Tuesday, June 18, 2024

It's Official: The AI Goldrush Is Underway

 

  1. Near the end of the dot-com bubble in 2000, my business partner and I stumbled onto the notion that the techs were acting much like a gold rush. Gold was being found in the dot-com world and creating riches, but its passion was producing ever more gold miners with golden dreams.

  2. Our company had traversed the dot-com craze during the late 1990s, chasing the gold like everyone else. But in early 2000, our valuation models simply could not justify the tech prices . .  . not by a mile.

  3. A simple truth spoke to us: Never in the history of the US stock markets had an industry grown fast enough, long enough, to justify the prices of most tech and big consumer stocks.

  4. We decided to cut back on the hottest of the highflyers. It changed our company and our lives forever.


This seemingly bold move was not based on something we were convinced we knew, but just the opposite. It was because we knew we did not know how to value the techs, and that being the case, we decided to stand aside. Even then, there was nothing bold about our decision to start cutting back on techs. In fact, we visited every client we had and admitted to them we believed the techs had reached the gold-rush state, but they might just keep going higher like they had over the last decade. The only thing we could say for sure was that our valuation models showed that many slower-growing companies were great values. We advised them we recommended placing sell orders 15% below the current prices on the six most overvalued tech stocks. Should any of these sell orders be triggered, we would invest the proceeds in undervalued dividend-paying stocks with dominant positions in their industries. 


During the year 2000, all six of the stocks' sell orders were triggered, and we bought financials, consumer staples, and industrial companies whose prices had gone flat in recent years because their sales and earnings were growing in the high single digits, much less than the 25-50% annual earnings growth of the techs. Interestingly, these undervalued dividend-paying stocks actually rose in 2000 when the overall market fell by over 10% and the dot-com gold rush ended. 

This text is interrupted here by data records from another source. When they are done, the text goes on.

BiPoTl₃ in P2₁/m | r²SCAN+rVV10 | Tl 6s PDOS per atom integrated over occupied states: 1.7 | centroid of the occupied Tl 6s PDOS (EF = 0): -5.98 eV | Tl 6p PDOS per atom integrated over occupied states: 1.3 | Bi 6s PDOS per atom integrated over occupied states: 1.8 | centroid of the occupied Bi 6s PDOS (EF = 0): -11.03 eV | Bi 6p PDOS per atom integrated over occupied states: 3.1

Calculated properties

berndtite (SnS2) in P-3m1, +3.6% shear strain between [1-100] and [0001] by GW (G0W0 from PBE) => calculated band-gap energy 1.9 eV [observed: unstrained SnS2 (CdI2 type, P-3m1): band gap 2.22 eV (single crystal, 300 K, indirect, allowed transitions, optical absorption)]
AuCu3-type YIn3 in Pm-3m by LDA => compression modulus 69 GPa
wurtzite AlAs in P63mc by PW91 => polycrystalline shear modulus in the Voigt-Reuss-Hill approximation 39.04 GPa, Young's modulus (Voigt–Reuss–Hill average) 98.22 GPa, c11 125.1 GPa, c12 45.17 GPa, c13 31.41 GPa [observed: AlAs (F-43m): shear modulus 42.4 GPa, Young's modulus 116 GPa]
Sc3In2AlN6 in P3m1, +1.5% biaxial strain in the (0001) plane by PBEsol => unit-cell parameter a 3.211 Å, c-axis length 15.37 Å, ρ 5.757 g/cc, average nearest-neighbour interatomic distance 2.235 Å, d_min(N–first shell) 2.146 Å, longest N bond length in the first coordination shell 2.336 Å
beta-MnB, at 3 GPa by PBEsol => unit-cell parameter a 5.343 Å, unit-cell parameter b 2.953 Å, c-axis length 4.059 Å, ρ 6.819 g/cc, average nearest-neighbour interatomic distance 1.963 Å, d_min(B–first shell) 1.794 Å [observed: MnB (Pnma): a = 5.58, b = 2.98, c = 4.15 Å (room-temperature XRD, on the paper's own axes); MnB (Pnma) at ambient pressure: density 6.2 g/cm³ (288 K)]
Ga3AlAsP2Sb in Amm2 by HSE06@PBE => calculated band-gap energy 1.1 eV
CaIn2Se4 in I-42m by PBE+D3(BJ) => electron band mass 0.18 m0
AgCu2Sn in P3m1 by PW91 => density of electronic states g(E) within roughly 0.4 eV on either side of the Fermi level 0.250 states/eV per atom
Ce2ZrO6 in P-3m1 by PBEsol => calculated band-gap energy 1.9 eV
Sc5Al2N7 in R-3m, +0.5% biaxial strain in the (0001) plane by PBE => ε_zz (z normal to the (0001) plane) -0.184 %
SbInS2Te in Imm2 by PBE => mean atomic volume 34 Å³ per atom
Cs2NaYCl6 in Fm-3m, on the lattice of Cs2NaLaCl6 by PBEsol => compression modulus 13 GPa
gamma-Ca2SiO4 in Pnma, -3% biaxial strain in the (001) plane by HSE06@PBE => calculated minimum direct band gap 6.239 eV
ordered Si0.5Ge0.5 in P63/mmc by PBEsol => formation enthalpy 0.3 eV atom⁻¹
BePTe3, isolated sheet by PBE => ionisation energy 4.8 eV
Rb4NiO3 in P-1 by PBE+U => net magnetic moment μ 0.2 Bohr magnetons per atom
ordered Cd0.25Mg0.75O, isolated sheet by PBEsol (remark: doubtful) => EA 3.1 eV
Ba3TaTi2O9 in P4/mmm, +2.25% shear strain between [100] and [001] by r2SCAN => E_strain 2.337 meV per atom, σ_shear 2.530 GPa
B1 InN by GFN1-xTB (tight binding) (remark: without LO-TO splitting) => highest Γ-point phonon frequency 256 1/cm [observed: InN (F-43m): highest zone-centre phonon 457 cm⁻¹ (film, Raman scattering)]
AlSb in P4/mmm by PBE (remark: doubtful) => density of electronic states g(E) within roughly 0.2 eV on either side of the Fermi level 0.453 states/eV per atom
TiPt4Al in F-43m by r²SCAN+rVV10 (remark: doubtful: it includes the strain energy of another functional's geometry) => formation enthalpy -0.4 eV atom⁻¹
NbSiGeC in R3m by WC => N(E_F) 0.586 states/eV per atom, average Fermi velocity 4.645 10⁵ m/s
ordered Ga0.5Al0.5P in R3m, at 6 GPa by PBEsol+SOC (remark: doubtful: the k-points may have missed a band edge, or a crossing of bands) => electron band mass 0.35 m0
MgSiAs2 in R-3m by PBE => softest optical mode frequency at q = 0 (negative if unstable) 120.5 1/cm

Simulation summary

crystal & space group & system & method & remark & result \\
\hline
C6 N6 O3 & P6_3/m, No. 176 & at 4 GPa & HSE06+D3(BJ) & - & cell volume per atom 11.0 A^3/atom \\
ordered Ga0.5Al0.5P & Pmm2, No. 25 & - & r2SCAN & without LO-TO splitting & highest-frequency Γ mode without LO–TO splitting 457 1/cm \\
ordered Ga0.25Al0.75N & Amm2, No. 38 & +2% uniaxial strain along [100] & PBEsol & - & cell volume per atom 10.8 A^3/atom \\
Bi4 Cl1 I3 S4 & P3m1, No. 156 & - & SOGGA & doubtful: it includes the strain energy of another functional's geometry & mixing energy relative to BiSCl and BiSI in the P3m1 structure 1.475 meV/atom \\
ordered Cd0.125Zn0.875O & P3m1, No. 156 & - & r2SCAN & - & minimum optical phonon frequency ω_min at the Γ point (imaginary modes negative) 29.19 1/cm; directionally averaged lattice thermal conductivity κ_L at room temperature 15.75 W/m·K; phonon thermal conductivity κ_ph in the plane normal to c at room temperature 19.63 W/m·K; c-axis lattice thermal conductivity at room temperature 7.996 W/m·K; isotopically pure lattice thermal conductivity κ_pure at room temperature, averaged over x, y and z 16.96 W/m·K \\
Cs4Cu3Ag & Pmm2 & - & HISS & - & calculated E_gap 0.00 eV \\
Hf2 N4 Ru1 Zr1 & P4mm, No. 99 & - & HISS & - & cell volume per atom 11.2 A^3/atom \\
Cr1 In1 O2 & R-3m, No. 166 & +1.5% biaxial strain in the (11-20) plane & HSE06 & - & cell volume per atom 12.9 A^3/atom \\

crystal & system & theory & remark & net growth per cycle (GPC) of Ru at 300 °C [atoms/nm²] & net growth per cycle (GPC) of Ru at 400 °C [atoms/nm²] \\
\hline
thermal Ru ALD on Ru(0001) with [Ru(tmm)(p-cymene)] as precursor and (CH3)2NNH2 as co-reactant & doses: 10 Pa for 2 s then 100 Pa for 10 s, with 5 s purges, cymene: p-cymene, tmm: trimethylenemethane & a mean-field microkinetic model on RPBE//rev-vdW-DF2 (worse than guessing on published processes) & this model missed its lab check; the model has no sink for the precursor's carbon, so any that stays limits growth; no growth of Ru; that may be false, as this functional puts deposition too far uphill & 0.00 & 0.00 \\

Why am I sharing this old tale? Am I predicting the AI gold rush is near its end? Indeed, are there other stocks that offer much better value with good prospects for future growth? No I’m not. I am announcing; however, that the gold rush in AI is now a reality and there are two truisms about gold rushes of the past. 1) When everyone, everywhere knows that an industry or a particular stock is the center of the investing universe, there is a good chance that everyone owns the stocks and the new money needed to push the stock higher will soon be tapped out. 2) The analysis at the end of gold rushes has always revealed that the companies that sold the picks and shovels for the miners were the best place to put your money, not in the gold miners themselves.


As one who is old enough to remember the dot-com collapse, my reason for writing this blog is to just give everyone a heads up that in my judgment, the AI phenomenon has officially reached the gold rush state. I said last time, my valuation models are showing that an S&P 500 level of 5700 is reasonable. If the AI world can produce overall sales and earning growth for corporate America of 11-12% over the next five years, the market is fairly priced. If earnings growth is higher than that, stocks still have a good run ahead of them. However, if the earnings growth falls back to a 7% or 8% handle, stocks will fall. Additionally, I do not see a long list of undervalued non-AI companies. Thus, I conclude the gold rush has room to run. I’ll keep you posted on what my models are saying as we go.